GENTLE READER: In no country is it a good idea to model your manners on television programs or novels.
At best, you have to take into account what the behavior is intended to say about class and character, and at worst -- well, let us say that a knowledge of etiquette, historic or contemporary, is not necessarily brought to the writing of these works. Miss Manners has yet to see a period drama, British or American, in which supposedly well-bred people did not commit the social atrocity of eating and drinking with their gloves on.
But in this case, the mistake was yours, in thinking that time had stood still between the writing of those books and the recent television program. Therefore Miss Manners' rant was irrelevant, but she thanks you for letting her vent.
A butler was, as you have read, addressed by his surname alone, as was the chauffeur, although the lower servants were expected to preface this with Mr. The housekeeper and the cook had the title of Mrs. with their surnames, even if they had never been married. Footmen were addressed by their given names alone, but, with uncharacteristic choice, ladies' maids and parlor maids could be called by either their given or surnames alone. The nanny was called Nanny with either her surname or, in even older households, the surname of her employers.

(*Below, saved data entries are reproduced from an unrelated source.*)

DFT results

amorphous InGaZnO_x (In/Ga/Zn molar ratio 4/2/3), O atom (neighbours Ga at 1.88 Å (which has 4 O), In at 2.05 Å (5 O), In at 2.06 Å (5 O); 2.43 Å from the defect) at an O vacancy (charge 0; the missing O was bonded to 3 In and 1 Zn; nearest metals Zn at 1.8 Å, In at 2.1 Å, In at 2.6 Å, In at 2.7 Å and Ga at 3.1 Å), 1 eV broadening, energy scale calibrated to ZnO's measured peak by r²SCAN with half a core hole (remark: such values missed their lab check; a learned potential made the glass) -> position of the 5th of 5 absorption peaks at the O K edge 542.9 eV
a regular Hf-O bond near the interface of monoclinic HfO2(001) on amorphous SiO2, 0.3 Å into the monoclinic HfO2 from interface 1, total charge 0, reaction: Hf-O + H2O → Hf-OH + H-O by r2SCAN (remark: one path at one site in one model; not checked against measurements) -> initial-state energy on the reaction path, measured from the bare neutral site and isolated H2O -0.90 eV, transition-state energy, E_TS, with the bare neutral site and H2O in the gas phase as the energy zero 0.58 eV, final-state energy on the reaction path, measured from the unreacted neutral site and isolated H2O -0.31 eV
samarium-doped ZrO2 in the polar Pca2_1 phase, Sm on 12.5% of cation sites with compensating V_O on 3.12% of O sites, stress-free, one quasi-random Zr28Sm4O62 cell by r²SCAN+rVV10 (remark: a more distorted form of the stress-free polar phase is lower) -> theoretical density 6.133 g cm⁻³, effective phonon frequency of the polar modes 274 cm-1
melt-quenched amorphous InGaZnO4 (quench rate 270 K/ps), O atom (bonded to 2 In and 1 Ga; 3.77 Å from the defect) at interstitial H (charge -1; as H on metal; nearest metals Zn at 1.6 Å, In at 1.8 Å, Ga at 2.5 Å, Zn at 3.0 Å and In at 3.2 Å) by r2SCAN (remark: not checked against measurements; a learned potential made the glass; usually not the lowest form at this charge; without the cell's charged background, about 0.2 eV higher per unit of positive charge; with the core hole its sign may differ) -> initial-state O 1s binding energy relative to the average for oxygen in the defect-free film 0.03 eV, initial-state O 1s core-level binding energy shift relative to the same atom in the defect-free structure 0.06 eV
hydroxylated (-111) surface of monoclinic ZrO2, bearing 4.5 bridging OH groups per square nanometre, reaction O-H* + Hf(NMe2)4 → O-Hf(NMe2)3* + HNMe2 (first ligand exchange), 1.33 nm² cell by r²SCAN+rVV10 (remark: not checked against measurements) -> adsorption energy prior to reaction, negative for binding -2.99 eV, energy of the separated products relative to the separated reactants -2.75 eV, ΔE_rxn from the separated reactants to the separated products, at the most favourable site found -3.19 eV, pre-desorption reaction energy, from separated reactants to adsorbed products -3.36 eV, energy needed to release the adsorbed product into the gas phase 0.61 eV
gas-phase dissociation MoCl5(SMe)⁺ (rearranged) → MoCl4(SMe)⁺ (rearranged) + Cl by ωB97M-V//ωB97X-D3(BJ) (remark: not checked against measurements) -> D(0 K) 1.79 eV
single antimony atom on the (100) face of copper by transition-state theory on PBEsol with r²SCAN+rVV10's prefactor (remark: the same calculation in r2SCAN+rVV10 missed its lab check on barriers) -> jump rate per path along the easiest diffusion direction at 25 °C 4.6 s⁻¹, jump rate per path along the easiest diffusion direction at 100 °C 1100 s⁻¹, jump rate per path along the easiest diffusion direction at 250 °C 520000 s⁻¹, jump rate per path along the easiest diffusion direction at 400 °C 1.6e+07 s⁻¹
gas-phase reaction BCl2(Me-amd) → BCl(Me-amd) + Cl, Me-amd: N,N'-dimethylacetamidinato by a collision-limit estimate on ωB97M(2)//PBE0-D3(BJ) (remark: not checked against measurements) -> upper bound on log10(k∞/s⁻¹) at 200 °C -31.0, upper bound on log10(k∞/s⁻¹) at 300 °C -22.6, upper bound on log10(k∞/s⁻¹) at 400 °C -16.6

However, as the years went by, the male upper servants began to be accorded a "Mr." with their surnames. As the decades went by, informality has pretty much swept away honorifics and surnames, except in the most traditional households.

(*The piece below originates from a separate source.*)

First-principles data

| crystal | space group | theory | remark | longitudinal wave velocity of the polycrystalline aggregate [km s⁻¹] | polycrystalline transverse sound velocity [km s⁻¹] | ΘD (elastic) [K] |
|---|---|---|---|---|---|---|
| ordered InSb0.5P0.5 | Cm, no. 8 | PBEsol | - | 3.960 | 2.123 | 227.9 |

If you do not want to inquire at the hotel desk, or of a private host, go with what you learned in those books. It is better to be thought quaint than cheeky.
DEAR MISS MANNERS: When eating a salad, is it improper to "stab" at the salad?
GENTLE READER: It is improper to stab any food, once it is no longer in the wild but on your plate. But of all the foods to attack, salad strikes Miss Manners as being the most helpless. Why would you pick on something like lettuce, which is too flaccid to strike back?